XML is the Extensible Markup
Language
. Like its predecessor
SGML, XML is a meta-language used to define other languages. However,
XML is much simpler and more straightforward than SGML. XML is a
markup language that specifies neither the tag set nor the grammar
for that language. The tag set
for a markup
language defines the markup tags that have meaning to a language
parser. For example, HTML has a strict set of tags that are allowed.
You may use the tag <TABLE>
but not the tag
<CHAIR>
. While the first tag has a specific
meaning to an application using the data, and is used to signify the
start of a table in HTML, the second tag has no specific meaning, and
although most browsers will ignore it, unexpected things can happen
when it appears. That is because when HTML was defined, the tag set
of the language was defined with it. With each new version of HTML,
new tags are defined. However, if a tag is not defined, it may not be
used as part of the markup language without generating an error when
the document is parsed. The grammar
of a markup
language defines the correct use of the language’s tags. Again,
let’s use HTML as an example. When using the
<TABLE>
tag, several attributes may be
included, such as the width, the background color, and the alignment.
However, you cannot define the TYPE
of the table
because the grammar of HTML does not allow it.
XML, by defining neither the tags nor the grammar, is completely
extensible; thus its name. If you choose to use the tag
<TABLE>
and then nest within that tag
several <CHAIR>
tags, you may do so. If you
wish to define a TYPE
attribute for the
<CHAIR>
tag, you may do that also. You could
even use tags named after your children or co-workers if you so
desired! To demonstrate, let’s take a look at the XML file
shown in Example 1.1.
Example 1-1. A Sample XML File
<?xml version="1.0"?> <dining-room> <table type="round" wood="maple"> <manufacturer>The Wood Shop</manufacturer> <price>$1999.99</price> </table> <chair wood="maple"> <quantity>2</quantity> <quality>excellent</quality> <cushion included="true"> <color>blue</color> </cushion> </chair> <chair wood="oak"> <quantity>3</quantity> <quality>average</quality> </chair> </dining-room>
If you have never looked at an XML file, but are familiar with HTML
or another markup language, this may look a bit strange to you.

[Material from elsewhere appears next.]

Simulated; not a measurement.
{"formula": "PuHBrCl", "space_group": "R3m", "property": "altermagnetism and spin splitting", "method": {"name": "r²SCAN+rVV10", "program": "dft", "known_error": "Its classing of a given order agreed with a second analysis for all 137 antiferromagnets in our tests, so it is as sure as the calculated order and structure."}, "notes": ["These values belong to the calculated collinear order, which may well not be the real one, and another order would have others.", "The values leave out spin–orbit coupling.", "The remaining notes are on the crystal's structure and ground state.", "A partly filled 5f shell has several states in r²SCAN, and a calculation can end in one that is up to 0.1 eV per atom above the lowest, with another gap and another ranking of the magnetic orders.", "The moments on plutonium are the spins alone, without the orbital moment, which opposes the spin and is usually as large or larger. The real moments on plutonium, and their order, may be quite different, or they may vanish. With five 5f electrons plutonium's real moment is about 1 μB at most, and with six it is zero, so a larger spin here doesn't mean a larger real moment.", "r²SCAN puts the filled 5f levels of plutonium too high and the empty ones too low, so the real gap may be much wider than r²SCAN's, as it was by 1.5 to 2 eV in our tests of three dioxides.", "With spin–orbit coupling a gap in r²SCAN+rVV10 is usually too narrow, so it needn't be nearer the real one than the gap without.", "r²SCAN+rVV10 can choose the wrong magnetic order, or give one to a crystal that really has none."], "caution": "The crystal's structure or ground state is in some doubt; see the notes after the results.", "values": {"is_altermagnet": false, "largest_spin_moment_within_a_sphere_μB": 4.28}, "structure": {"cell": {"a": 3.905, "c": 20.145}, "sites": [["Pu", "3a", 0, 0, 0], ["H", "3a", 0, 0, 0.3356], ["Br", "3a", 0, 0, 0.7641], ["Cl", "3a", 0, 0, 0.5805]], "relaxed_in": "r²SCAN+rVV10", "starting_structure": "a calculated one from the Alexandria database"}, "ground_state": {"method": "r²SCAN+rVV10", "program": "dft", "energy_above_hull_meV_per_atom": 0, "magnetic_order": "antiferromagnetic"}, "notes_on_the_results": {"notes": ["In the calculated order, spins are opposed in 2/3 of the Pu–Pu pairs at 3.91 Å. The real crystal's pattern can be another.", "It isn't an altermagnet, since a translation takes one spin's atoms to the other's, which makes the two spins' bands the same at every k-point. None of the orders that were searched is one.", "The remaining notes are on the crystal's structure and ground state.", "In its magnetic order, a distortion shifts atoms by up to 0.02 Å, which is averaged out in the structure that is given."]}}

That’s because the tags and grammar being used are completely
made up. No web page or specification defines the
<table>
, <chair>
,
or <cushion>
tags (although one could, just
as the XHTML specification defines HTML tags in XML); they are
completely concocted. This is the power of XML: it allows you to
define the content of your data in a variety of ways as long as you
conform to the general structure that XML requires. Later we will go
into detail on some additional constraints, but for now it is
sufficient to realize that XML is built to allow flexibility of data
formatting.
Although this flexibility is one of XML’s strongest points, it also creates one of its greatest weaknesses: because XML documents can be processed in so many different ways and for so many different purposes, there are a large number of XML-related standards to handle translation and specification of data. These additional acronyms, and their constant pairing with XML itself, often confuse what XML is and what it is not. More often than not, when you hear “XML,” the speaker is not referring specifically to the Extensible Markup Language, but to all or part of the suite of XML tools. Although sometimes these will be referred to separately, be aware that “XML” does not just mean XML; more often it means “XML and all the great ways there are to manipulate and use it.” With those preliminaries out of the way, we are ready to define some of the most common XML acronyms and give short descriptions of each. These will be fundamental to everything else in the book, so keep this chapter marked for reference. These descriptions should start to help you understand how the XML suite of tools fits together, what XML is, and what it isn’t. Discussion of publishing engines, applications, and tools for XML is avoided; these are discussed later when we talk about specific XML topics. Rather, this section only refers to specifications and recommendations in various stages of consideration. Most of these are initiatives of the W3C, the World Wide Web Consortium. This group defines standards for the XML community that help provide a common base of knowledge for this technology, much as Sun provides standards for Java and related APIs. For more on the W3C, visit http://www.w3.org on the Web.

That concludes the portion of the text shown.